→ **Problem to work on**
Please answer these from the source text on sales and marketing executives, numbering your answers the same way.
1. In which vendor community does the text say a long-standing rift exists between sales and marketing?
2. According to the "tired observations", which side is more tactical and which is more strategic?
3. Whose tolerance of the strained relationships has also been long-standing?

Top of Source text

Tech Sales and Marketing Execs: Avoid Negative Attention from Your CEO!

Posted on 13:26 by Unknown
By Richard Vancil, Vice President, IDC's Executive Advisory Group

A long-standing rift exists between sales and marketing in the IT vendor community. We all recognize the tired observations: sales is more tactical and marketing is more strategic; sales is all about the short term and marketing is about the long term; sales brings in the money and marketing just spends it. And we all know that the finger-pointing from the "two sides" gets sharper from there!

Just as these misalignments and strained relationships have been long-standing, so has the tolerance of this by the C-Suite executives. The prevailing mindset: as long as the business results have been very good, a little organizational tension never hurt anyone – and some of it is actually helpful! It's a good sign that complacency hasn't set in.

Bottom of Source text
Top of Data provided

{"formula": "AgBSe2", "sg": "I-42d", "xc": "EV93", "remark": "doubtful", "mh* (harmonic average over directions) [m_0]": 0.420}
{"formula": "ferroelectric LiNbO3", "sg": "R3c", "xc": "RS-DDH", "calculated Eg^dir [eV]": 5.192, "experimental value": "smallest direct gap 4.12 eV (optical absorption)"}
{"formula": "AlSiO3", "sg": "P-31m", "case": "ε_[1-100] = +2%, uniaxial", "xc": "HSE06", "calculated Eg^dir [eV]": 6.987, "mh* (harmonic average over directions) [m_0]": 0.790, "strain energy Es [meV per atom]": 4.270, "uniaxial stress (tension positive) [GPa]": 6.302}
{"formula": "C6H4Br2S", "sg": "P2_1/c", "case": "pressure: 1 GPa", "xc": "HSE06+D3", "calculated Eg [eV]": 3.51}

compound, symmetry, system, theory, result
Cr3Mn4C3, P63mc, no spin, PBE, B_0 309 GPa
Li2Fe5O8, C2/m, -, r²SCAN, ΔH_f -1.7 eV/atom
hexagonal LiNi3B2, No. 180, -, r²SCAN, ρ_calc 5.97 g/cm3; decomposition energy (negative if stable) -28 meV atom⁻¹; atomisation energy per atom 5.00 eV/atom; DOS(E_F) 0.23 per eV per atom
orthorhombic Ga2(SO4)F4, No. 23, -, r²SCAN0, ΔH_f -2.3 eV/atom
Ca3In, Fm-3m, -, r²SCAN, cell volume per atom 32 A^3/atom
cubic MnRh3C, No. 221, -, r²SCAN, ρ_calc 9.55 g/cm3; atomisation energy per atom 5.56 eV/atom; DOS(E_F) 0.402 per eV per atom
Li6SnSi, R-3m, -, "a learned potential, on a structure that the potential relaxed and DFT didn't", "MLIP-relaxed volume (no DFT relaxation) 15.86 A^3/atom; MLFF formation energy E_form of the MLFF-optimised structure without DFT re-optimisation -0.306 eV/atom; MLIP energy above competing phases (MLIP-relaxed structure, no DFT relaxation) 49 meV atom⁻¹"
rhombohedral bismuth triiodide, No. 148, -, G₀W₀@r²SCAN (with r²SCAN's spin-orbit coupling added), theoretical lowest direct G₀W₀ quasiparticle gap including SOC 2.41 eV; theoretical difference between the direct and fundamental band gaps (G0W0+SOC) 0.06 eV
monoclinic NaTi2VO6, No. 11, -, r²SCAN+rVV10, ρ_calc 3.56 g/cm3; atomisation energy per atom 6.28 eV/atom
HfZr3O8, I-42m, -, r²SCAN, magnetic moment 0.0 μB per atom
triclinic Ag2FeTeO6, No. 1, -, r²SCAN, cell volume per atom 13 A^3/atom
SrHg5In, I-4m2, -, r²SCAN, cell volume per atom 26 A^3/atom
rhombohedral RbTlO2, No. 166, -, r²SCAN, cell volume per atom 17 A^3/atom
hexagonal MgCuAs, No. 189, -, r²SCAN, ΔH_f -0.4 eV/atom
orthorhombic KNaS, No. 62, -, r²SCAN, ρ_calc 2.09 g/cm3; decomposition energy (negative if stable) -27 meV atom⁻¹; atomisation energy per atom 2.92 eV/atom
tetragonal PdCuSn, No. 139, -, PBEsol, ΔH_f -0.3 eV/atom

Bottom of Data provided

→ **Reply to the task**
1. The IT vendor community.
2. Sales is more tactical and marketing is more strategic.
3. The C-Suite executives'.